Now lets look at Jesus here for a few minutes. I am reading first of all from the Gospel of Luke, before we get to the upper room. And in the Gospel of Luke, the beloved physician tells us this. (Jesus said this before they came in to the upper room). “I came to cast fire upon the earth and would that was already kindled. I have a baptism to be baptized with and how am I constrained until it is accomplished.” He knew that he had come for this very purpose of casting fire upon the earth, of sending the gift of the Holy Spirit, which John the Baptizer said, “He will baptize with the Holy Spirit and with fire.” And Jesus came to fulfill this high and holy redemptive purpose of God Almighty and he is with this bunch of nasty hearted guys, who hadn’t an idea, who didn’t know beans when the bag was open, what he was up to. Pardon me for saying this Jesus, but I say, “Poor Jesus”. He knew who he was, but they didn’t. And he knew what he was up to, but they didn’t. They didn’t catch on at all. Read the Gospels and you will see how true that is. And who is this Jesus? Well, you folks know, but Dallas Willard (I have been reading a fair amount of his work of late) makes some fresh observations about Jesus that I think you will enjoy. “Can we seriously imagine that Jesus could be Lord if he were not smart? If he were divine, would he be dumb? Or uninformed? His early apprentices and kingdom living, accepted him as the ultimate scientist, craftsman and artist. The biblical and continuing vision of Jesus was of one who made all of created reality and kept it working literally, holding it together and today we think people are smart who made light bulbs and computer chips and rockets and stuff already provided. He made the stuff.” Small wonder then that the first Christians thought he held within himself all the treasures of wisdom and knowledge, at the literally mundane level, Jesus knew how to transform the molecular structure of water to make it wine. That knowledge also allowed him to take a few pieces of bread and a little fish and feed thousands of people. He could create matter from the energy he knew how to access from the heavens, which were right where he was. This majestic Jesus comes and washes the feet of his disciples to teach them what he had come to do.

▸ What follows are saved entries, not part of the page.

ML estimates for materials that may not exist (not first-principles results)

When Ba5Mn2Zn2Cu2P6 (No. 10) is calculated with ML-r2SCAN+rVV10, the predicted band gap is 0.0 eV.
We ran ML-r2SCAN on RhIrSi6 (No. 12) and found that its predicted band gap is 0.0 eV.
When Fr8Br2Cl3F3 (C2) is calculated with ML-r2SCAN, the predicted band gap is 4.3 eV.
When CaMg(TeO3)2 (No. 14) is calculated with ML-r2SCAN, the predicted band gap is 3.7 eV.
We ran ML-r2SCAN+rVV10 on CaBr2 (No. 176) and found that its predicted band gap is 5.1 eV.
When GeAlAsO (No. 129) is calculated with ML-r2SCAN, the predicted band gap is 0.0 eV.
When Sc5InCu2Ni3Ir2 (No. 140) is calculated with ML-PBEsol, the predicted band gap is 0.0 eV.
We ran ML-r2SCAN on Mg2Te3O8 (C2/c) and found that its predicted band gap is 4.0 eV.
When Y3Pd (Pnma) is calculated with ML-r2SCAN, the predicted band gap is 0.0 eV.
We ran ML-r2SCAN+rVV10 on C14H8N6O2 (No. 14) and found that its predicted band gap is 2.6 eV.
We ran ML-PBEsol on Be2Si5N8 (P21/m) and found that its predicted band gap is 4.2 eV.
When Ir2MnAl (No. 225) is calculated with ML-r2SCAN, the predicted band gap is 0.0 eV.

Now I had asked you to keep you Bibles open to John, Chapter 13. Now I want you to look at this passage that utterly astounded me when I read it afresh. We read, “Before the feast of the Passover when Jesus knew that his hour had come to depart out of this world to the Father”. How, pray tell, did John know that Jesus knew that his hour had come? And then we go down here a little bit further, “and Jesus knowing that the Father had given all things in to his hands, and that he had come from God and was going to God”. How, pray tell, did John know that? Well he didn’t. Ah, but afterwards, afterwards he did and we have sort of a pre-authentication of what Jesus said was going to happen when we read the rest of the upper room discourse, where Jesus says, “I am going to send the Holy Spirit and when he comes he is going to make you remember everything that I have said.” And not only that, “the Holy Spirit will take the things of mine, the very depth of who I am, and reveal them to you”. And so that is what happened and John was able to say, that Jesus thought these things because after the Holy Spirit had come.

We read in 1st Corinthians, Chapter 2, Verse 12 these words. “Now we have received not the spirit of the world, but the spirit which is from God that we might understand the gifts bestowed on us by God and we impart this in words taught not by human wisdom, but taught by the spirit interpreting spiritual truths to those who possess the spirit. The unspiritual or the natural man does not receive the gifts of the spirit of God, for they are foolish to him and he is not able to understand them, because they are spiritually discerned. The spiritual person judges all things, but is himself judged by no one. For who is known the mind of the Lord, so as to instruct him but we have the mind of Christ.” But we have the mind of Christ.

So Jesus was excited and I am excited about what he is going to tell us will be true for you and me, that we too can be disciples, that we too can love other people. Jesus loved the church. We are told in Ephesians, Chapter 5. He loved the church. He loved Central and gave himself up for her, that he might present the church to himself without spot or wrinkle or any such thing, that you should be holy and without blemish. And then he said, “I want you to be my disciples and do what I did for other people.”

Just in closing, I would like to suggest to you that here we are with a new paradigm, a new way of doing things, which starts from the bottom up, and that’s you and me where we are. There in the pews and God has called each one of us, he has called you and called me to be his witnesses, to lead others, to carry them through the door and in to the ante chamber and in to the glorious teachings of the new covenant in Jesus Christ. And it can be as exciting to you, and I have lots of such experiences, and I want to share just one.

Many years ago, during World War II, Jake Deshazer was a rear gunner in one of the Dolittle planes that raided Tokyo and his plane was shot down. Jake Deshazer was taken prisoner. He hated God and he hated Jesus, he hated himself and most of all he hated the Japanese. He was imprisoned for years in a horrible Japanese prison. But while he was there he got a book. He got a hold of a Bible and the Bible got a hold of him and completely changed that man’s life and he decided that when he got out of prison, he would go back to the states and get trained and then minister to the Japanese whom he now loved. I met Jake in Seattle and he asked me to be his mentor and I had the privilege of discipling Jake Deshazer, and then indeed, he did go back to Japan and when he went back he had also published a little pamphlet that told of his conversion to Jesus Christ. Admiral Fushida who led the raid on Pearl Harbor picked up one of Jake Deshazer’s testimonies and he met Jesus, this same marvelous Jesus, this smart man God Jesus, this loving Jesus and one evening I sat at a banquet with Jake Deshazer on one side of me and Admiral Fushida on the other side, glorying in the power of Jesus and the privilege of discipleship.

Father, we thank you that after the cross and after the resurrection and after the Advent of the Holy Spirit that we can be and are called to be your glorious disciples and servants. Lord, hear us now as we respond in song.

Join with me as we take the insert and celebrate with me the great privilege and the excitement that awaits us here at Central Pres through the summer and in to the fall, “Begin, My Tongue, Some Heavenly Theme and Speak some Boundless Thing”. Stand as we sing.